Work order: Where the line containing "B -4.764 7.177 7.19" appears, end your copy; everything from the first line of the records below up to and including it must be reproduced exactly.

Dataset records:
____________
A periodic cell (As27B27Co, charge +2, atomic moments summing to 1.1 μB), relaxed in r2SCAN:
55
Lattice="-7.1767 0 7.1767 0 7.1767 7.1767 -7.1767 7.1767 0" pbc="T T T"
B -0.025 2.362 2.361
B -2.405 4.77 2.384
B -4.814 7.149 2.359
As -3.599 3.577 3.586
As -5.991 5.967 3.585
As -8.385 8.361 3.584
B -2.404 2.382 4.772
B -9.549 4.804 4.791
B -4.794 4.771 4.772
B -0.022 4.79 4.789
B -7.187 7.165 4.763
B -2.384 7.15 4.791
B -4.829 9.523 4.789
As -5.991 3.578 5.974
As -8.371 5.983 5.99
As -3.6 5.967 5.975
As -6.005 8.348 5.992
As -10.774 8.362 5.973
As -8.382 10.752 5.974
B -4.813 2.362 7.149
B -7.188 4.766 7.162
B -2.386 4.787 7.151
B -9.587 7.165 7.163
B -4.788 7.166 7.163
B -0.011 7.163 7.169
B -2.385 9.54 7.179
B -7.187 9.564 7.164
B -4.811 11.966 7.178
As -10.778 10.752 8.281
As -8.382 3.58 8.37
As -10.772 5.969 8.371
As -6.002 5.98 8.36
As -13.171 8.358 8.361
As -8.374 8.351 8.361
As -3.6 8.361 8.37
As -5.991 10.752 8.37
As -8.381 13.147 8.362
B -4.816 4.789 9.522
B -2.387 7.176 9.539
B -9.564 9.538 9.52
B -7.175 11.965 9.538
B -7.187 7.166 9.568
B -4.792 9.56 9.56
As -8.384 5.967 10.76
As -10.782 8.27 10.764
As -5.988 8.364 10.761
As -13.25 10.749 10.759
Co -10.772 10.736 10.762
As -8.303 10.756 10.764
As -10.774 13.224 10.762
B -4.813 7.176 11.966
B -7.175 9.539 11.966
As -8.38 8.357 13.157
As -10.775 10.752 13.241
As -13.17 13.148 13.157

A periodic cell (As27B27Co, atomic moments summing to 1 μB), relaxed in r2SCAN:
55
Lattice="-7.1767 0 7.1767 0 7.1767 7.1767 -7.1767 7.1767 0" pbc="T T T"
B -4.761 2.384 2.38
B -7.147 4.776 2.38
B -9.54 7.173 2.389
Co -3.526 5.974 3.364
As -3.549 3.525 3.582
As -5.996 5.983 3.58
As -8.338 8.37 3.574
B -7.148 2.388 4.774
B -9.541 4.78 4.775
B -4.75 4.778 4.816
B -11.933 7.174 4.776
B -7.15 7.183 4.789
B -2.37 7.167 4.819
B -9.525 9.555 4.791
As -5.953 3.583 5.969
As -8.341 5.977 5.961
As -3.558 5.973 6.032
As -10.735 8.373 5.964
As -5.95 8.367 5.976
As -8.345 10.759 5.977
B -9.522 7.19 7.14
B -9.543 2.382 7.164
B -7.144 4.784 7.163
B -14.329 7.171 7.165
B -4.764 7.177 7.19
B -11.93 9.566 7.165
B -7.145 9.565 7.177
B -9.532 11.945 7.192
As -10.727 5.979 8.248
As -8.335 3.576 8.342
As -13.136 8.374 8.348
As -5.956 5.976 8.364
As -8.347 8.37 8.361
As -3.561 8.37 8.363
As -10.739 10.758 8.365
As -5.947 10.765 8.359
As -8.342 13.153 8.364
B -9.498 4.735 9.527
B -11.962 7.204 9.524
B -7.144 7.18 9.555
B -14.324 9.566 9.553
B -9.533 9.571 9.557
B -11.934 11.956 9.567
As -8.28 5.968 10.757
As -10.744 8.424 10.752
As -5.955 8.37 10.751
As -13.133 10.757 10.755
As -8.342 10.762 10.751
As -10.738 13.154 10.754
B -11.943 9.572 11.968
B -14.317 11.944 11.97
As -8.347 8.367 13.141
As -10.738 10.759 13.144
As -13.133 13.153 13.142
B -11.944 11.949 14.323

A periodic cell (As27B27Co, charge -1), relaxed in r2SCAN:
55
Lattice="-7.1767 0 7.1767 0 7.1767 7.1767 -7.1767 7.1767 0" pbc="T T T"
B -4.757 2.375 2.394
B -7.13 4.748 2.39
B -9.524 7.157 2.452
As -3.557 3.561 3.576
As -5.945 5.948 3.573
As -8.333 8.348 3.56
B -4.753 4.744 4.765
B -9.533 4.75 4.782
B -11.929 7.148 4.781
B -7.142 7.155 4.764
B -9.527 9.539 4.766
As -3.547 5.947 5.886
As -5.942 8.344 5.949
As -5.945 3.558 5.962
As -8.334 5.953 5.955
As -10.728 8.346 5.957
As -8.336 10.741 5.953
B -7.136 9.545 7.149
B -9.531 2.373 7.161
B -7.15 4.751 7.161
B -14.31 7.15 7.163
B -9.531 7.149 7.163
B -4.811 7.169 7.154
B -11.933 9.528 7.161
B -9.516 11.872 7.159
Co -3.371 6.148 8.139
As -8.337 3.559 8.348
As -5.983 5.962 8.337
As -8.33 8.349 8.35
As -3.566 8.417 8.348
As -10.724 10.698 8.337
As -8.271 13.115 8.349
As -10.728 5.952 8.353
As -13.124 8.344 8.35
As -5.946 10.733 8.361
B -11.91 11.945 9.55
B -9.534 4.755 9.558
B -11.927 7.146 9.556
B -7.146 7.149 9.56
B -14.31 9.549 9.551
B -9.53 9.532 9.559
As -8.332 5.953 10.744
As -10.725 8.345 10.742
As -5.944 8.34 10.747
As -8.341 10.737 10.745
As -13.105 10.752 10.729
As -10.721 13.135 10.785
B -9.53 7.149 11.929
B -11.925 9.545 11.939
B -14.309 11.934 11.942
B -7.147 9.535 11.953
As -8.347 8.335 13.143
As -10.727 10.733 13.136
As -13.122 13.133 13.138
B -11.926 11.931 14.342

A periodic cell (As64B64Co, charge +1, atomic moments summing to 1.9 μB), relaxed in r2SCAN:
129
Lattice="-9.5689 0 9.5689 0 9.5689 9.5689 -9.5689 9.5689 0" pbc="T T T"
B -0.002 0.003 0.002
B -2.39 2.391 0.001
B -4.766 4.767 0.021
B -7.196 7.195 0.022
B -2.391 0.001 2.391
B -4.78 2.393 2.391
B -0.001 2.392 2.391
B -7.176 4.786 2.395
B -2.392 4.781 2.392
B -9.57 7.182 2.393
B -4.786 7.176 2.395
B -7.18 9.571 2.393
As -3.588 3.588 3.588
As -5.981 5.98 3.59
As -8.372 8.373 3.588
As -10.765 10.765 3.585
B -4.765 0.024 4.764
B -7.176 2.396 4.785
B -2.391 2.393 4.78
B -9.565 4.785 4.785
B -4.784 4.784 4.784
B -0.022 4.766 4.766
B -11.937 7.196 4.765
B -7.177 7.177 4.783
B -2.396 7.176 4.787
B -9.569 9.57 4.78
B -4.785 9.565 4.786
B -7.196 11.939 4.767
As -5.981 3.591 5.98
As -8.369 5.98 5.98
As -3.592 5.98 5.981
As -10.755 8.38 5.981
As -5.981 8.369 5.981
As -13.151 10.775 5.981
As -8.379 10.756 5.982
As -10.773 13.152 5.983
B -7.194 0.021 7.194
B -9.57 2.393 7.179
B -4.786 2.396 7.175
B -11.941 4.768 7.194
B -7.178 4.784 7.177
B -2.396 4.786 7.176
B -14.323 7.207 7.207
B -9.565 7.175 7.175
B -4.783 7.178 7.178
B -0.02 7.195 7.194
B -11.957 9.574 7.172
B -7.175 9.565 7.176
B -2.392 9.57 7.179
B -4.768 11.942 7.195
B -9.574 11.956 7.174
B -7.207 14.322 7.208
As -8.373 3.588 8.373
As -10.757 5.981 8.378
As -5.981 5.981 8.369
As -13.142 8.388 8.387
As -8.374 8.373 8.373
As -3.588 8.374 8.373
As -15.549 10.774 8.378
As -10.765 10.764 8.374
As -5.981 10.757 8.378
As -8.389 13.141 8.388
As -13.157 13.156 8.373
As -10.773 15.549 8.378
B -7.18 2.393 9.569
B -9.57 4.781 9.569
B -4.786 4.787 9.565
B -11.957 7.173 9.572
B -7.175 7.176 9.565
B -2.392 7.181 9.569
B -14.358 9.572 9.572
B -9.569 9.569 9.57
B -4.78 9.571 9.569
B -11.961 11.961 9.569
B -7.173 11.957 9.573
B -9.573 14.358 9.572
As -10.764 3.586 10.765
As -13.151 5.982 10.773
As -8.379 5.981 10.755
As -15.549 8.379 10.774
As -10.767 8.373 10.765
As -5.981 8.38 10.755
As -17.943 10.766 10.765
As -13.157 10.763 10.763
As -8.373 10.766 10.765
As -3.584 10.765 10.765
As -15.548 13.152 10.757
As -10.764 13.157 10.764
As -5.981 13.152 10.773
As -13.151 15.548 10.756
As -8.38 15.549 10.774
As -10.765 17.943 10.765
B -7.194 4.768 11.94
B -4.767 7.196 11.938
B -9.573 7.174 11.956
B -11.962 9.569 11.961
B -7.173 9.574 11.956
B -14.357 11.956 11.956
B -9.57 11.961 11.961
B -11.957 14.357 11.956
As -8.388 8.388 13.141
As -5.982 10.775 13.15
As -13.142 13.142 13.141
As -15.548 15.55 13.073
As -10.773 5.982 13.151
As -13.156 8.372 13.156
As -15.547 10.757 13.152
As -10.765 10.764 13.157
As -17.944 13.155 13.154
As -8.373 13.156 13.155
As -10.756 15.547 13.15
As -13.154 17.944 13.154
B -7.208 7.207 14.322
B -14.322 14.321 14.323
B -9.573 9.573 14.357
B -11.957 11.957 14.357
As -10.773 8.379 15.548
As -13.152 10.758 15.549
As -8.379 10.773 15.549
As -15.551 13.075 15.549
As -10.758 13.152 15.548
As -18.025 15.548 15.549
Co -15.547 15.557 15.548
As -13.072 15.551 15.546
As -15.547 18.029 15.547
As -10.765 10.765 17.943
As -13.153 13.153 17.945
As -17.945 17.946 17.945
As -15.551 15.549 18.026

A periodic cell (As64B64Co, charge -1), relaxed in r2SCAN:
129
Lattice="-9.5689 0 9.5689 0 9.5689 9.5689 -9.5689 9.5689 0" pbc="T T T"
B -0.002 0.002 0.004
B -2.394 2.395 0.005
B -4.778 4.78 0.015
B -7.184 7.186 0.018
B -4.789 2.394 2.398
B -7.179 4.786 2.395
B -2.393 4.79 2.398
B -9.572 7.175 2.398
B -4.785 7.179 2.395
B -11.964 9.569 2.399
B -7.175 9.572 2.397
B -9.568 11.966 2.399
As -3.589 3.591 3.591
As -5.982 5.984 3.59
As -8.376 8.377 3.591
As -10.766 10.768 3.594
B -4.782 0.006 4.783
B -7.179 2.393 4.787
B -2.394 2.396 4.791
B -9.573 4.785 4.787
B -4.787 4.787 4.788
B -0.004 4.785 4.784
B -11.957 7.181 4.786
B -7.179 7.18 4.788
B -2.392 7.179 4.787
B -9.57 9.572 4.792
B -7.18 11.959 4.785
As -5.982 3.589 5.983
As -8.376 5.982 5.982
As -3.588 5.983 5.984
As -10.767 8.377 5.981
As -5.982 8.377 5.983
As -13.157 10.766 5.98
As -8.375 10.769 5.981
As -10.763 13.158 5.981
B -7.186 0.014 7.189
B -9.571 2.395 7.175
B -4.785 2.393 7.179
B -11.953 4.781 7.189
B -7.179 4.787 7.179
B -2.392 4.787 7.179
B -14.361 7.183 7.197
B -9.571 7.18 7.18
B -4.786 7.18 7.18
B -0.012 7.189 7.189
B -11.964 9.57 7.179
B -7.178 9.573 7.18
B -2.394 9.571 7.175
B -9.57 11.964 7.18
B -4.778 11.954 7.189
B -7.187 14.356 7.21
As -8.377 3.59 8.376
As -10.766 5.981 8.378
As -5.981 5.982 8.377
As -13.166 8.366 8.364
As -8.375 8.377 8.376
As -3.589 8.377 8.376
As -15.552 10.768 8.379
As -10.767 10.766 8.372
As -5.98 10.767 8.38
As -13.157 13.158 8.374
As -8.368 13.165 8.367
As -10.765 15.553 8.378
B -7.176 2.395 9.57
B -9.571 4.791 9.57
B -11.966 7.18 9.567
B -7.179 7.179 9.571
B -2.395 7.175 9.569
B -14.352 9.568 9.566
____________
Solved problem:
A periodic cell (As27B27Co, charge +2, atomic moments summing to 1.1 μB), relaxed in r2SCAN:
55
Lattice="-7.1767 0 7.1767 0 7.1767 7.1767 -7.1767 7.1767 0" pbc="T T T"
B -0.025 2.362 2.361
B -2.405 4.77 2.384
B -4.814 7.149 2.359
As -3.599 3.577 3.586
As -5.991 5.967 3.585
As -8.385 8.361 3.584
B -2.404 2.382 4.772
B -9.549 4.804 4.791
B -4.794 4.771 4.772
B -0.022 4.79 4.789
B -7.187 7.165 4.763
B -2.384 7.15 4.791
B -4.829 9.523 4.789
As -5.991 3.578 5.974
As -8.371 5.983 5.99
As -3.6 5.967 5.975
As -6.005 8.348 5.992
As -10.774 8.362 5.973
As -8.382 10.752 5.974
B -4.813 2.362 7.149
B -7.188 4.766 7.162
B -2.386 4.787 7.151
B -9.587 7.165 7.163
B -4.788 7.166 7.163
B -0.011 7.163 7.169
B -2.385 9.54 7.179
B -7.187 9.564 7.164
B -4.811 11.966 7.178
As -10.778 10.752 8.281
As -8.382 3.58 8.37
As -10.772 5.969 8.371
As -6.002 5.98 8.36
As -13.171 8.358 8.361
As -8.374 8.351 8.361
As -3.6 8.361 8.37
As -5.991 10.752 8.37
As -8.381 13.147 8.362
B -4.816 4.789 9.522
B -2.387 7.176 9.539
B -9.564 9.538 9.52
B -7.175 11.965 9.538
B -7.187 7.166 9.568
B -4.792 9.56 9.56
As -8.384 5.967 10.76
As -10.782 8.27 10.764
As -5.988 8.364 10.761
As -13.25 10.749 10.759
Co -10.772 10.736 10.762
As -8.303 10.756 10.764
As -10.774 13.224 10.762
B -4.813 7.176 11.966
B -7.175 9.539 11.966
As -8.38 8.357 13.157
As -10.775 10.752 13.241
As -13.17 13.148 13.157

A periodic cell (As27B27Co, atomic moments summing to 1 μB), relaxed in r2SCAN:
55
Lattice="-7.1767 0 7.1767 0 7.1767 7.1767 -7.1767 7.1767 0" pbc="T T T"
B -4.761 2.384 2.38
B -7.147 4.776 2.38
B -9.54 7.173 2.389
Co -3.526 5.974 3.364
As -3.549 3.525 3.582
As -5.996 5.983 3.58
As -8.338 8.37 3.574
B -7.148 2.388 4.774
B -9.541 4.78 4.775
B -4.75 4.778 4.816
B -11.933 7.174 4.776
B -7.15 7.183 4.789
B -2.37 7.167 4.819
B -9.525 9.555 4.791
As -5.953 3.583 5.969
As -8.341 5.977 5.961
As -3.558 5.973 6.032
As -10.735 8.373 5.964
As -5.95 8.367 5.976
As -8.345 10.759 5.977
B -9.522 7.19 7.14
B -9.543 2.382 7.164
B -7.144 4.784 7.163
B -14.329 7.171 7.165
B -4.764 7.177 7.19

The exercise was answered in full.